Future of DataFrames and Data Systems with Wes McKinney
I'm really excited to host this talk as Wes is both a really thoughtful person and a great engineer!
We'll also host a discussion on Discord. Please post your questions there: https://discord.gg/QEWwCmNPbR
About the speaker
If you do anything with data today, you're likely using something created by Wes McKinney. Wes is the creator of some of the most popular data engineering tools, including pandas, Apache Arrow, and Ibis. He’s also a core contributor to Apache Parquet.

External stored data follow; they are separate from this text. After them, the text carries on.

Relaxed surfaces of TiO2 (C2/m)

Miller indices refer to the conventional cell with roughly a = 12.2 Å, b = 3.7 Å, c = 25.1 Å, beta = 98.8°. A slab's termination, or an adsorbate's site, needn't be the most stable one. Unless it was free, the lattice is the bulk crystal's, which may come from another functional.

A (001) slab (32 O and 16 Ti atoms), relaxed in r2SCAN with the first 28 atoms held:
48
Lattice="3.7472 0 0 -1.8736 6.1099 0 0 0 37.7883" pbc="T T F"
O 1.874 2.151 11.659
O 0 3.978 11.707
O 0 2.102 13.552
O 1.874 3.918 13.634
O 0 6.095 13.649
Ti 0 4.345 13.899
Ti 1.874 1.78 13.965
O 1.874 1.767 15.733
O 0 4.307 15.74
Ti 0 4.206 17.511
Ti 1.874 1.747 17.572
O 0 2.203 17.638
O 1.874 3.853 17.918
O 0 6.055 18.025
O 1.874 1.873 19.692
O 0 4.096 19.824
O 1.874 5.727 20.143
Ti 1.874 0.082 20.172
Ti 1.874 3.714 20.222
O 1.874 0.235 22.016
O 1.874 3.508 21.975
Ti 1.874 0.029 23.768
Ti 1.874 3.661 23.818
O 0 4.126 23.847
O 1.874 5.758 24.167
O 1.874 1.871 24.298
O 1.874 3.798 25.965
O 0 6 26.072
O 1.874 6.092 7.298
O 1.874 2.222 7.385
O 0 3.856 7.376
Ti 1.874 4.3 7.722
Ti 0 1.781 7.754
O 0 1.817 9.539
O 1.874 4.265 9.519
Ti 1.874 4.294 11.303
Ti 0 1.735 11.352
O 1.874 6.078 11.577
O 0 1.529 26.384
Ti 1.874 2.006 26.449
Ti 1.874 5.639 26.463
O 1.874 5.447 28.233
O 1.874 2.127 28.272
Ti 1.874 2.015 30.044
Ti 1.874 5.566 30.039
O 0 6.027 30.336
O 0 1.537 30.396
O 1.874 3.804 30.557

A (20-1) slab (64 O and 32 Ti atoms), relaxed in r2SCAN:
96
Lattice="3.7472 0 0 1.8736 25.0454 0 0 0 26.7018" pbc="T T F"
O 3.747 8.932 7.433
O 1.874 10.96 7.49
O 3.747 4.72 7.803
O 1.874 6.97 7.752
Ti 1.874 8.925 7.802
O 1.874 3.06 7.951
O 3.747 0.86 8.054
Ti 1.874 5.254 8.131
Ti 3.747 2.738 8.339
O 3.747 23.675 8.349
O 1.874 22.015 8.497
Ti 1.874 24.207 8.649
O 1.874 13.689 8.719
O 1.874 17.499 8.735
O 3.747 19.763 8.858
Ti 3.747 21.717 8.934
Ti 1.874 11.729 9.001
Ti 1.874 15.392 9.122
O 3.747 15.805 9.202
Ti 3.747 18.032 9.219
O 1.874 9.535 9.58
O 3.747 11.798 9.617
O 1.874 5.274 9.951
O 3.747 2.939 10.125
O 1.874 24.347 10.434
O 3.747 21.99 10.667
O 1.874 15.568 10.981
O 3.747 17.781 11.036
O 1.874 11.564 11.335
Ti 1.874 9.284 11.404
Ti 3.747 11.974 11.535
Ti 3.747 15.571 11.528
O 1.874 7.509 11.557
Ti 1.874 5.679 11.66
O 3.747 13.775 11.714
O 3.747 9.734 11.775
Ti 3.747 3.066 11.913
O 3.747 5.414 12.105
O 1.874 3.515 12.23
Ti 1.874 24.57 12.222
O 3.747 1.327 12.311
Ti 3.747 21.991 12.494
O 3.747 24.254 12.607
O 3.747 20.216 12.709
O 1.874 22.405 12.761
Ti 3.747 18.407 12.853
O 3.747 16.246 13.162
O 1.874 18.328 13.244
O 1.874 9.604 13.458
O 3.747 11.686 13.54
Ti 3.747 9.525 13.849
O 1.874 5.527 13.941
O 3.747 7.716 13.993
O 3.747 3.678 14.095
Ti 3.747 5.941 14.208
O 1.874 1.559 14.39
Ti 1.874 3.362 14.48
O 1.874 24.417 14.472
O 3.747 22.518 14.597
Ti 3.747 24.866 14.789
O 3.747 18.198 14.926
O 3.747 14.157 14.988
Ti 1.874 22.253 15.041
O 1.874 20.423 15.144
Ti 3.747 12.361 15.174
Ti 3.747 15.958 15.167
Ti 1.874 18.648 15.298
O 1.874 16.368 15.367
O 3.747 10.151 15.666
O 1.874 12.363 15.721
O 3.747 5.942 16.035
O 1.874 3.585 16.268
O 3.747 24.993 16.577
O 1.874 22.658 16.75
O 3.747 16.134 17.085
O 1.874 18.397 17.122
Ti 3.747 9.9 17.482
O 3.747 12.127 17.5
Ti 1.874 12.54 17.58
Ti 1.874 16.203 17.701
Ti 3.747 6.215 17.768
O 3.747 8.169 17.844
O 1.874 10.433 17.966
O 1.874 14.243 17.983
Ti 1.874 3.725 18.053
O 1.874 5.917 18.205
Ti 1.874 0.149 18.363
O 3.747 4.257 18.353
O 1.874 2.027 18.648
Ti 1.874 22.678 18.571
O 1.874 24.872 18.751
Ti 1.874 19.007 18.9
O 1.874 20.962 18.949
O 3.747 23.212 18.898
O 1.874 16.972 19.212
O 3.747 19 19.269

A (111) slab (96 O and 48 Ti atoms), relaxed in r2SCAN:
144
Lattice="6.3907 0 0 2.4803 25.3688 0 0 0 26.0063" pbc="T T F"
O 5.177 21.446 7.414
O 2.111 2.564 7.969
O 3.133 15.02 8.003
O 2.147 21.684 8.024
O 6.897 19.27 8.176
Ti 6.783 21.043 8.218
O 4.842 17.185 8.328
O 5.47 2.711 8.631
O 1.216 8.836 8.587
O 5.05 13.167 8.741
Ti 4.805 14.995 8.723
Ti 3.845 21.679 8.71
Ti 3.676 2.186 8.846
O 6.719 15.602 8.79
O 4.254 23.64 8.839
O 3.652 0.408 8.892
O 2.969 10.984 8.885
Ti 6.62 17.616 8.935
Ti 0.788 2.7 9.29
Ti 2.881 8.901 9.311
O 2.137 17.308 9.334
O 3.804 19.8 9.26
O 1.142 4.753 9.393
O 4.817 9.4 9.368
O 3.074 7.063 9.507
Ti 4.751 11.516 9.487
Ti 2.049 15.241 9.467
Ti 6.099 24.082 9.527
Ti 3.834 18.096 9.663
O 6.086 21.916 9.707
O 7.941 23.999 9.717
O 0.823 0.876 9.877
O 6.593 11.093 9.918
O 1.783 13.443 9.886
Ti 2.891 5.37 10.069
Ti 6.493 8.978 10.055
O 4.711 5.006 10.221
Ti 3.194 24.502 10.227
O 2.875 2.964 10.313
Ti 1.914 11.738 10.286
O 4.054 15.421 10.299
O 5.812 18.061 10.445
O 6.429 7.184 10.5
Ti 6.363 5.413 10.788
O 3.646 22.077 10.819
O 2.129 9.39 10.872
O 3.928 11.876 11.025
O 5.311 24.218 11.114
O 0.444 3.221 11.361
O 1.843 15.642 11.479
Ti 5.553 21.873 11.637
O 2.145 5.349 11.698
O 3.618 17.923 11.659
O 5.607 20.171 12.008
O 7.31 22.333 11.979
O 6.309 9.412 12.062
Ti 2.402 2.899 12.206
Ti 3.702 15.628 12.216
O 2.935 24.344 12.224
O 1.737 11.675 12.274
Ti 5.553 18.361 12.4
Ti 2.606 22.172 12.412
O 2.327 1.177 12.533
O 4.145 3.281 12.598
O 5.467 16.289 12.551
O 3.87 13.958 12.721
O 6.13 5.37 12.793
Ti 1.78 9.375 12.816
O 2.61 20.344 12.804
O 7.31 17.997 12.854
Ti 5.867 3.243 12.991
Ti 3.648 12.138 12.979
Ti 7.22 15.874 13.027
Ti 5 24.77 13.015
O 1.866 7.668 13.202
O 3.557 10.016 13.152
Ti 2.697 18.638 13.19
O 4.737 22.643 13.214
O 6.998 14.055 13.285
O 6.722 24.731 13.408
O 6.06 1.467 13.473
O 5.4 11.723 13.455
Ti 1.87 5.841 13.595
Ti 5.314 9.651 13.606
O 2.74 16.338 13.732
O 1.542 3.668 13.782
Ti 7.166 12.385 13.791
Ti 8.466 25.113 13.8
O 4.559 18.601 13.945
O 3.558 5.68 14.027
O 5.26 7.842 13.999
O 7.249 10.09 14.347
O 2.331 22.664 14.308
Ti 5.314 6.14 14.369
O 2.634 12.37 14.527
O 4.033 24.792 14.646
O 5.556 3.795 14.893
O 6.94 16.137 14.981
O 2.348 18.622 15.134
O 0.83 5.935 15.187
Ti 4.505 22.6 15.219
O 4.438 20.829 15.506
O 5.055 9.952 15.561
O 6.813 12.591 15.708
Ti 2.562 16.274 15.72
O 7.993 25.049 15.694
Ti 1.283 3.511 15.78
O 6.156 23.007 15.785
Ti 7.976 22.642 15.937
Ti 4.374 19.034 15.951
O 1.173 1.767 16.129
O 2.694 14.57 16.12
O 4.275 16.92 16.088
O 2.926 4.014 16.289
O 4.782 6.096 16.299
Ti 7.034 9.916 16.343
Ti 4.769 3.93 16.479
Ti 2.428 12.771 16.539
Ti 6.117 16.497 16.52
O 7.793 20.95 16.499
O 6.05 18.612 16.639
O 3.334 23.259 16.613
O 7.064 8.212 16.746
O 2.34 10.704 16.673
Ti 7.987 19.111 16.696
Ti 3.689 25.313 16.717
O 4.735 2.236 17.114
Ti 4.247 10.396 17.071
O 7.898 17.029 17.121
Ti 4.711 0.458 17.16
O 6.614 4.372 17.168
O 4.149 12.411 17.216
Ti 0.631 6.333 17.296
Ti 6.062 13.018 17.284
O 5.817 14.846 17.265
O 3.26 19.176 17.42
O 5.397 25.301 17.376
O 6.025 10.827 17.678
Ti 4.085 6.969 17.789
O 3.97 8.743 17.831
O 6.276 0.079 18.037
O 2.33 6.329 17.982
O 1.343 12.992 18.004
O 5.69 6.566 18.593

A (11-1) slab (96 O and 48 Ti atoms), relaxed in r2SCAN:
144
Lattice="6.3907 0 0 -1.7132 25.0569 0 0 0 26.0654" pbc="T T F"
O 5.488 6.775 7.396
O 3.088 8.122 7.649
O 1.278 4.584 7.687
Ti 4.875 8.451 8.066
O 1.196 23.248 8.127
O 0.458 9.013 8.153
O 4.901 10.463 8.23
Ti -0.129 5.548 8.414
O 3.042 2.286 8.47
O 5.133 14.533 8.472
O 2.834 21.198 8.529
Ti 2.76 4.077 8.641
O 0.724 12.62 8.607
O -1.574 23.023 8.827
Ti 2.909 23.051 8.835
Ti 0.413 10.859 8.922
O 3.067 25.046 8.891
Ti 1.907 8.263 9.01
O 4.584 4.556 9.064
Ti 0.44 14.395 9.125
Ti 4.814 1.641 9.24
O 0.207 2.104 9.348
O 0.906 6.649 9.324
O 2.376 14.895 9.334
O 0.484 16.503 9.328
O 2.225 10.23 9.387
Ti 0.046 23.034 9.495
O 2.359 18.64 9.711
O 4.531 8.347 9.782
O 0.362 21.015 9.765
Ti 3.987 10.781 9.877
O 3.816 12.507 9.925
Ti 4.046 14.384 9.94
Ti 2.278 16.875 10.01
Ti 2.305 20.463 10.036
O 0.136 24.955 10.011
Ti 1.804 1.602 10.097
O 2.285 4.034 10.36
O 4.151 16.387 10.364
O -0.364 10.738 10.512
O 2.191 22.794 10.49
O 3.951 1.994 10.842
O -0.265 14.373 10.779
O 2.247 8.06 10.947
Ti -0.504 16.93 10.908
O 4.029 20.666 10.855
O -0.53 18.655 11.089
Ti 4.275 4.28 11.219
Ti -0.678 20.542 11.252
O 4.24 6.078 11.449
O 5.992 3.951 11.47
Ti 4.092 7.85 11.608
O 1.496 16.756 11.613
O 3.966 10.099 11.736
O -0.274 22.632 11.662
O 1.578 1.925 12.004
O 3.929 14.174 11.999
O -0.518 8.3 12.13
O 1.549 20.71 12.084
Ti 1.267 4.13 12.272
O 1.268 5.934 12.348
Ti 1.85 22.905 12.361
Ti 1.215 7.734 12.518
Ti -0.468 10.38 12.513
O 1.722 24.715 12.517
Ti 3.589 1.423 12.748
O -0.351 12.222 12.698
Ti -0.548 13.961 12.665
O 3.308 3.794 12.763
O -0.682 16.282 12.78
O 1.28 9.883 12.864
O 3.534 22.694 12.909
O 5.337 1.652 13.157
O 1.2 14.463 13.202
O 3.162 8.064 13.286
O -0.828 20.552 13.303
Ti -1.108 22.924 13.317
Ti 3.029 10.385 13.401
O 2.832 12.124 13.368
Ti 1.266 16.612 13.548
O -0.955 24.688 13.549
Ti 2.948 13.967 13.553
Ti 0.63 1.441 13.704
O 1.213 18.412 13.718
Ti 1.213 20.216 13.793
O 2.999 16.046 13.936
O 0.931 3.636 13.982
O 4.942 10.172 14.067
O 0.903 22.422 14.062
O 4.905 14.247 14.329
O 2.755 1.714 14.403
O 0.984 7.59 14.452
Ti 4.779 16.496 14.457
O 4.631 18.269 14.616
O 2.879 20.395 14.595
Ti 3.159 3.804 14.814
Ti 4.596 20.066 14.846
O 3.01 5.691 14.976
O 0.233 16.286 15.118
O 4.842 3.681 15.21
Ti 2.984 7.416 15.157
O -1.471 22.353 15.224
O 2.746 9.973 15.286
O 0.289 1.552 15.576
O 2.844 13.609 15.553
O 4.72 7.96 15.702
O 0.195 20.312 15.706
Ti 0.175 3.883 16.029
Ti 0.676 22.745 15.968
Ti 0.203 7.471 16.055
Ti 4.825 9.963 16.126
O 5.055 11.839 16.141
O 0.631 24.448 16.054
Ti 4.884 13.565 16.188
O 2.118 3.331 16.301
O 4.34 15.999 16.284
O 0.121 5.706 16.355
Ti 2.434 1.312 16.57
O 1.997 7.844 16.737
O 0.104 9.452 16.731
O 0.255 14.116 16.679
O 1.574 17.697 16.741
O 2.273 22.242 16.717
Ti 4.057 22.705 16.826
Ti 2.04 9.951 16.941
O 4.287 19.79 17.002
Ti 2.067 13.488 17.144
Ti 0.573 16.084 17.055
O 4.055 1.323 17.239
Ti 5.962 1.296 17.23
O 4.091 24.357 17.175
Ti -0.28 20.269 17.425
O 6.037 3.148 17.536
O 1.756 11.726 17.459
O 3.738 9.813 17.594
O -0.562 22.06 17.595
Ti 2.609 18.798 17.652
O 3.97 13.883 17.835
O 1.284 1.098 17.938
O 2.023 15.333 17.912
Ti 3.996 15.895 18
O -0.608 16.224 18.417
O 1.202 19.762 18.379
O 3.383 17.571 18.669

Wes McKinney’s work is all about making data systems composable. Composability requires everyone to follow the same open standards. He believes that decomposing a data system into modular and reusable components makes it much easier for companies to plug and play these components to build complex data systems.
pandas introduced a DataFrame API that has been adopted as the de facto API for data science.
Apache Arrow is a standard in-memory data format that simplifies data movement across platforms.
Ibis is a unified DataFrame API that allows you to work with over 20 data backends (DuckDB, Polars, pandas, Snowflake, Spark, Flink, etc.) without rewriting code. It’s the backbone of BigQuery DataFrame.
After 10 years, Wes’s idea of composable data systems is catching on. Key data players have been rushing to adopt open data standards. Earlier this month, Snowflake launched Polaris Catalog, built on top of Iceberg, which made Databricks rush to acquire Tabular for $1B+. Apache Arrow has been adopted by Snowflake, BigQuery, Databricks, and HuggingFace.
About this talk
His work has shaped the design of data systems over the last 10 years. In this talk, he will share what he thinks data systems will look like in the next 10 years.
This event starts with a presentation on why Wes McKinney created pandas, Apache Arrow, and Ibis. It’s followed by a casual chat between Wes and Chip, and Q&A from the audience.